▶ Work task:
Use the commentary on Tron: Legacy below to answer these questions.
1. According to Paul-Choudhury, what kind of setting does the movie take place in, rather than the Internet?
2. At what stage were computers when the original Tron was made?
3. At what moment did Tron: Legacy feel dated to the writer?

▶ Document text:
BEGIN
Of course, one could argue that you shouldn’t expect serious or significant commentary on our modern technological state from a movie like Tron: Legacy, but it isn’t a question of commentary: it’s a question of believability. And even though, as Paul-Choudhury points out, the movie takes place inside a closed system and not the Internet, it feels like a distinctly missed opportunity that the film doesn’t even acknowledge the fact that “many of Tron’s conceits are now the stuff of everyday life.”

Strangely enough, the original Tron feels more “out there” and advanced than Tron: Legacy. When the original was made, computers were still in their infancy. As such, so much of what computers might evolve into was unwritten, and so more imagination was required to bring it about — the filmmakers were, in a sense, peering into uncharted territory and asking “what if.” (In some ways, you could argue that the original movie is less a sci-fi film and more a tech-based fantasy film.) Tron: Legacy, on the other hand, is so slavishly devoted to the original, and so ignorant of how computers — and their integration in our lives — have evolved over the last three decades, that it felt dated the moment I walked out of the theatre.
END
▶ Data:
BEGIN
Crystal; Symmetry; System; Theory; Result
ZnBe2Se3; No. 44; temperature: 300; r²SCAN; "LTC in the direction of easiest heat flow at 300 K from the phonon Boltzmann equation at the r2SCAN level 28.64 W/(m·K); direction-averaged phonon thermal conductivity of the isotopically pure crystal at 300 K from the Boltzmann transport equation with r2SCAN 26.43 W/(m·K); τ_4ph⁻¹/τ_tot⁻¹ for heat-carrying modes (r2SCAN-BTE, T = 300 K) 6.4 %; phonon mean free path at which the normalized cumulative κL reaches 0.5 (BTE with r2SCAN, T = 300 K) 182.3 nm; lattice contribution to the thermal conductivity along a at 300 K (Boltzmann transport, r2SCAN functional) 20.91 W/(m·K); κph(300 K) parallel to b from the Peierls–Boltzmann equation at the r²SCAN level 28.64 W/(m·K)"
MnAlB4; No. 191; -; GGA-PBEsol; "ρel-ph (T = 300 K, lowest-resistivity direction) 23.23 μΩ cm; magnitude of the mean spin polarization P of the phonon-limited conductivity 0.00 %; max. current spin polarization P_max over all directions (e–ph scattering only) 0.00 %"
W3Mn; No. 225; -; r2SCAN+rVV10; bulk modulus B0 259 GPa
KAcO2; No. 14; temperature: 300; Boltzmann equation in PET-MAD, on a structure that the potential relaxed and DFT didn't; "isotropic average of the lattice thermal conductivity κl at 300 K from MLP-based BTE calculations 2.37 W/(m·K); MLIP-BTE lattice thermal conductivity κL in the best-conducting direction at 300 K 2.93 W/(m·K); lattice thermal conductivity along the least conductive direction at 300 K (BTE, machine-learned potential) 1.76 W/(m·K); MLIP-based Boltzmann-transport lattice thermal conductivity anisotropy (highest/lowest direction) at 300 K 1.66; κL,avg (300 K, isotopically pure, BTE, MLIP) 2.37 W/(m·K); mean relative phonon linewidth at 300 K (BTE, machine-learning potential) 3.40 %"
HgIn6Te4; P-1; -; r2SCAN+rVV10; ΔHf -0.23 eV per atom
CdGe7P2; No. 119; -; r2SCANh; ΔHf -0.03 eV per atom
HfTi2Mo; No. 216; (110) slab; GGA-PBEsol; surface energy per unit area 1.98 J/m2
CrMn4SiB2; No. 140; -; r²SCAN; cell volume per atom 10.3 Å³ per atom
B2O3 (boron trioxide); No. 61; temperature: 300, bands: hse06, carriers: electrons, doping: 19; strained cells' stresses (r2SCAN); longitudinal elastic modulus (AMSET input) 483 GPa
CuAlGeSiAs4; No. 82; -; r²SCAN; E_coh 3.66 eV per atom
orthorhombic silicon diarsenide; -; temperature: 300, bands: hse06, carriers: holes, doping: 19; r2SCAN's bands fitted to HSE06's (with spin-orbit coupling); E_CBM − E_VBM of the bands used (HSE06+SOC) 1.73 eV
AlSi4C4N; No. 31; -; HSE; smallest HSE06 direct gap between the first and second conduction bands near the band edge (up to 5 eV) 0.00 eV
END
BEGIN
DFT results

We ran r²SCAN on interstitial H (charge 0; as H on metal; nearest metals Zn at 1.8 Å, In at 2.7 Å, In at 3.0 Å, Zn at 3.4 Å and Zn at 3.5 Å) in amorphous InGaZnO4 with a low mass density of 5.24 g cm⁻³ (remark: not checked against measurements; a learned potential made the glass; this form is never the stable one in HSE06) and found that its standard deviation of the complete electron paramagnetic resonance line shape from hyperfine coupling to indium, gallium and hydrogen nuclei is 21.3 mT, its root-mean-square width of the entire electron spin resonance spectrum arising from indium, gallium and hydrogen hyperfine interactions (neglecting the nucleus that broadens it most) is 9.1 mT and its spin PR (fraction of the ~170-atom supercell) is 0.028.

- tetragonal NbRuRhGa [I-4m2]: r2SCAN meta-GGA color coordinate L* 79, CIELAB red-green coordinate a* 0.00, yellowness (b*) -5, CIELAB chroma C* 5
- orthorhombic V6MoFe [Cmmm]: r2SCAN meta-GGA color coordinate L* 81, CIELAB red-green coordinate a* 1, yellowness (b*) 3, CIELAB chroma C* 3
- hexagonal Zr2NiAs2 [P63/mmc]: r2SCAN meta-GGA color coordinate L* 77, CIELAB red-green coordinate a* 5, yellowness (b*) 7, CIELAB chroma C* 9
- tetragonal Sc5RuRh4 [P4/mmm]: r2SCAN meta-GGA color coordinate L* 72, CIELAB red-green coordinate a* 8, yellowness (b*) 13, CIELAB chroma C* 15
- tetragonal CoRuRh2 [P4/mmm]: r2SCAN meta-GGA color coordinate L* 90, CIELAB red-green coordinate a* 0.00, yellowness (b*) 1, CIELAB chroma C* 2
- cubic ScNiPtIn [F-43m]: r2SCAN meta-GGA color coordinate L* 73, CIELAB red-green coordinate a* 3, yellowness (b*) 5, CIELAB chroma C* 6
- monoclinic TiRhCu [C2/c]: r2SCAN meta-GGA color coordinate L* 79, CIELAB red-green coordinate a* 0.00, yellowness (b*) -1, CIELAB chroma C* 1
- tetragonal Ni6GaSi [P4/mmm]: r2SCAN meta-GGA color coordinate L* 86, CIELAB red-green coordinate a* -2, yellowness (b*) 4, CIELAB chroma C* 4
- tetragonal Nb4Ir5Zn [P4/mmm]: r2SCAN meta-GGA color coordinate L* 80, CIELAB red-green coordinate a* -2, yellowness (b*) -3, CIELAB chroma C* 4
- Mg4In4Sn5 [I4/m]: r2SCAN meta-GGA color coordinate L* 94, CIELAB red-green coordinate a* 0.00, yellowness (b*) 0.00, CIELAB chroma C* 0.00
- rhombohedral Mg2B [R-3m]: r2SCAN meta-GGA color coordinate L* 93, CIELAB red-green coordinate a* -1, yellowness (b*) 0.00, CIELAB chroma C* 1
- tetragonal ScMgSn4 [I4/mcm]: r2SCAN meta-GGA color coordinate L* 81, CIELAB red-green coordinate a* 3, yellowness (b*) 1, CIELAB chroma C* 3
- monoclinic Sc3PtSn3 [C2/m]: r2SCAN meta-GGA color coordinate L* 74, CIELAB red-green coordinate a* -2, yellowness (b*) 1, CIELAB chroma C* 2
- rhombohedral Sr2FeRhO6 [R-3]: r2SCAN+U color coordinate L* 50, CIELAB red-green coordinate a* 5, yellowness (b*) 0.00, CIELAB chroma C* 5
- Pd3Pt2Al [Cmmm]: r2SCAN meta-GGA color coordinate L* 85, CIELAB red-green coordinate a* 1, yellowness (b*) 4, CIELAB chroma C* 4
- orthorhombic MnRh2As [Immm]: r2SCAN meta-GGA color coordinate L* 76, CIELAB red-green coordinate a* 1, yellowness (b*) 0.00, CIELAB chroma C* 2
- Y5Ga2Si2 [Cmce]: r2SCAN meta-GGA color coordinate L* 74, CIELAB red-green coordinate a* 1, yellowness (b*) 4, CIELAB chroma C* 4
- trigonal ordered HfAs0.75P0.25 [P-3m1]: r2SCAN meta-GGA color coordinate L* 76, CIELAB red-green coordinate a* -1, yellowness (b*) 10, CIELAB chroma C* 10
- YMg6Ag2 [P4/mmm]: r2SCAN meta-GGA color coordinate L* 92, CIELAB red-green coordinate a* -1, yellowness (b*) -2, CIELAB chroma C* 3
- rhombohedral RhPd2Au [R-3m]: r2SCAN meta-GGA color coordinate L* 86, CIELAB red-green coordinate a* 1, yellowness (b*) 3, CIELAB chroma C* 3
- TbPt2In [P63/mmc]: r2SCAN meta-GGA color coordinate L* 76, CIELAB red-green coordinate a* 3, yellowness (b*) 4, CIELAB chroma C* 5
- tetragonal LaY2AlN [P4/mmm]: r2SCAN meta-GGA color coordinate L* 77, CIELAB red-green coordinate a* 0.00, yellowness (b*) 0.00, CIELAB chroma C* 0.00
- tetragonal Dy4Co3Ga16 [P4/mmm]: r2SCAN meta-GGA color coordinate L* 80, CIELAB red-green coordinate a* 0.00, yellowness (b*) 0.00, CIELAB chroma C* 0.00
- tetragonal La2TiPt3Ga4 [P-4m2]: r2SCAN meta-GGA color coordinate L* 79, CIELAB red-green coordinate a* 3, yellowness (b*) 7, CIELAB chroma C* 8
END
▶ Solution below:
1. Inside a closed system.
2. They were still in their infancy.
3. The moment the writer walked out of the theatre.